The AFI1 is a no frills digital only Firewire interface. 24 channels of digital I/O in a 1 HU unit. No A/D or D/A.
The DAC2 is based on the renowned DICE Firewire chip of the TC Applied Technologies company on the digital side and on the equally well received Burr Brown D/A converter chips on the analog side. The combination leads to a flexible and very good sounding D/A Converter.
The DAC1 is our flagship stereo D/A converter used for highest quality D/A conversion. The MK3 version uses one of the latest DAC chips on the market in conjunction with eight discrete operational amplifiers of our own design. The MK2 version is based on our proven class A design using high performance op-amps and discrete output stages. Both DAC1 versions deliver incredible transparency – the main objective in our designs.
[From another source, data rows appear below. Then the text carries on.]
Computed values

hybrid DFT (HSE06) predicts that CuUGe(11-20) in P-6m2 (4.1-Å-thick slab) has an electronic DOS in a window of about ±0.2 eV centered on the Fermi energy of 0.638 states/eV per atom, a degree of spin polarisation around EF of 18.94 % and a largest single-site spin moment (m_max) of 2.587 Bohr magnetons.
DFT-PBEsol predicts that the (11-20) surface of V2AlN in P63/mmc (4.3 Å film) has an electronic DOS in a window of about ±0.2 eV centered on the Fermi energy of 0.746 states/eV per atom.
hybrid DFT (HSE06) predicts that GaAlTl2Se4 in I-42m has a directionally averaged hole effective mass (harmonic mean) of 0.544 mₑ.
hybrid DFT (HSE06) gives Ni4Ir in I4/m (remark: doubtful: it includes the strain energy of another functional's geometry) a formation energy from the elements of -0.01 eV atom⁻¹.
DFT (LDA) gives a (10-10)-oriented film of Al6Cu3Sr2 (~13 Å thick, indexed on the ordered crystal's axes) an electronic DOS in a window of about ±0.2 eV centered on the Fermi energy of 0.383 states/eV per atom.
PET-MAD-S 1.6 (machine-learned potential) gives Ti4Nb4Rh in I4/mmm (remark: doubtful: the cell is unstable against strain in DFT) an incompressibility of 134 GPa.
hybrid DFT (HSE06) predicts that Sr2BaS3 in C2/c has a lattice parameter a of 7.557 Å, a b lattice parameter of 13.09 Å, a lattice parameter c of 7.540 Å, a ρ_calc of 3.860 g/cm³, a mean nearest-neighbour (NN) spacing of 3.031 Å and an angle β between the conventional lattice vectors a and c of 109.4 °.
DFT (r2SCAN) gives Ba substituting for K in KNaSr2Cl6 in R3 (1 in 4) a lattice parameter a of 7.493 Å, a lattice parameter c of 19.26 Å, an average bond length at the dopant site (6 nearest neighbors) of 3.161 Å and an atomic volume change ΔΩ/Ω0 of 0.162 %.
DFT-PBEsol gives Zn2Hg2CdS5 in R3m (remark: doubtful: the gap is so narrow that the bands may be inverted) a directionally averaged hole effective mass (harmonic mean) of 0.157 mₑ.
hybrid DFT (HSE06) gives InZnCa in Pnma an electronic DOS in a window of about ±0.4 eV centered on the Fermi energy of 0.338 states/eV per atom.
DFT (r2SCAN) gives PtMg2Sr(001) in Cmcm (8.1-Å-thick slab) an electronic DOS in a window of about ±0.2 eV centered on the Fermi energy of 0.548 states/eV per atom.
DFT (r2SCAN) predicts that a neutral Pt vacancy (next to 2 S and 4 Se) in a sheet of Pt2SSe3 (24-atom cell) has a calculated widest band gap in the vicinity of the Fermi level of 0.425 eV and a calculated highest occupied to lowest unoccupied eigenvalue gap of 0.425 eV.
DFT (r2SCAN) gives BiIn2Sr(100) in Pmmn (9.7-Å-thick slab) a mean nearest-neighbour (NN) spacing of 3.152 Å, a geometric slab thickness excluding atomic radii of 7.454 Å and a shortest interatomic contact of 3.003 Å.
SOGGA predicts that AlRu2Sc3 in P4/mmm has an electronic DOS in a window of about ±0.2 eV centered on the Fermi energy of 0.509 states/eV per atom.
DFT-PBEsol gives AuPd3Fe(001) in C2/c (6.7-Å-thick slab) a net spin moment of 0.83 Bohr magnetons per atom.
DFT (LDA) predicts that neutral interstitial carbon (C_i) in Ti3B2 in P4/mbm (30 atoms per supercell) has an electronic DOS in a window of about ±0.4 eV centered on the Fermi energy of 0.874 states/eV per atom.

Two channel A/D conversion with Line/Mic inputs and AES/EBU/Firewire output – this summarizes the ADC2’s main capabilities, but doesn’t tell much about its stellar sonic quality and its plethora of features.
The SFC2 is a versatile sampling frequency converter with two completely independent stereo converters in a single 19 inch (1HU) unit. A SFC basically consists of a high order, linear phase, digital low pass filter. With the proper design of that low pass filter the quality of the SFC process can be made “arbitrarily” good – independent of the conversion ratio. Like what we achieved in the SFC2.
The Weiss DNA1 is an extremely versatile toolbox for restoration work. It handles broadband noise reduction as well as de-clicking and de-crackling. The K-Stereo Ambience Processor brings back life to the music in case it lost some during de-noising, or generates a pseudo stereo signal out of mono. Finally an M/S matrix allows to define the stereo width.
Weiss DS1-MK3, the reference when it comes to digital mastering Compressors and De-Essers. An extremely versatile single band limiter/compressor with M/S mode and Parallel Compression facilities.
Weiss EQ1 – the reference when it comes to digital mastering EQs. Available in four different models, including linear phase and dynamic versions.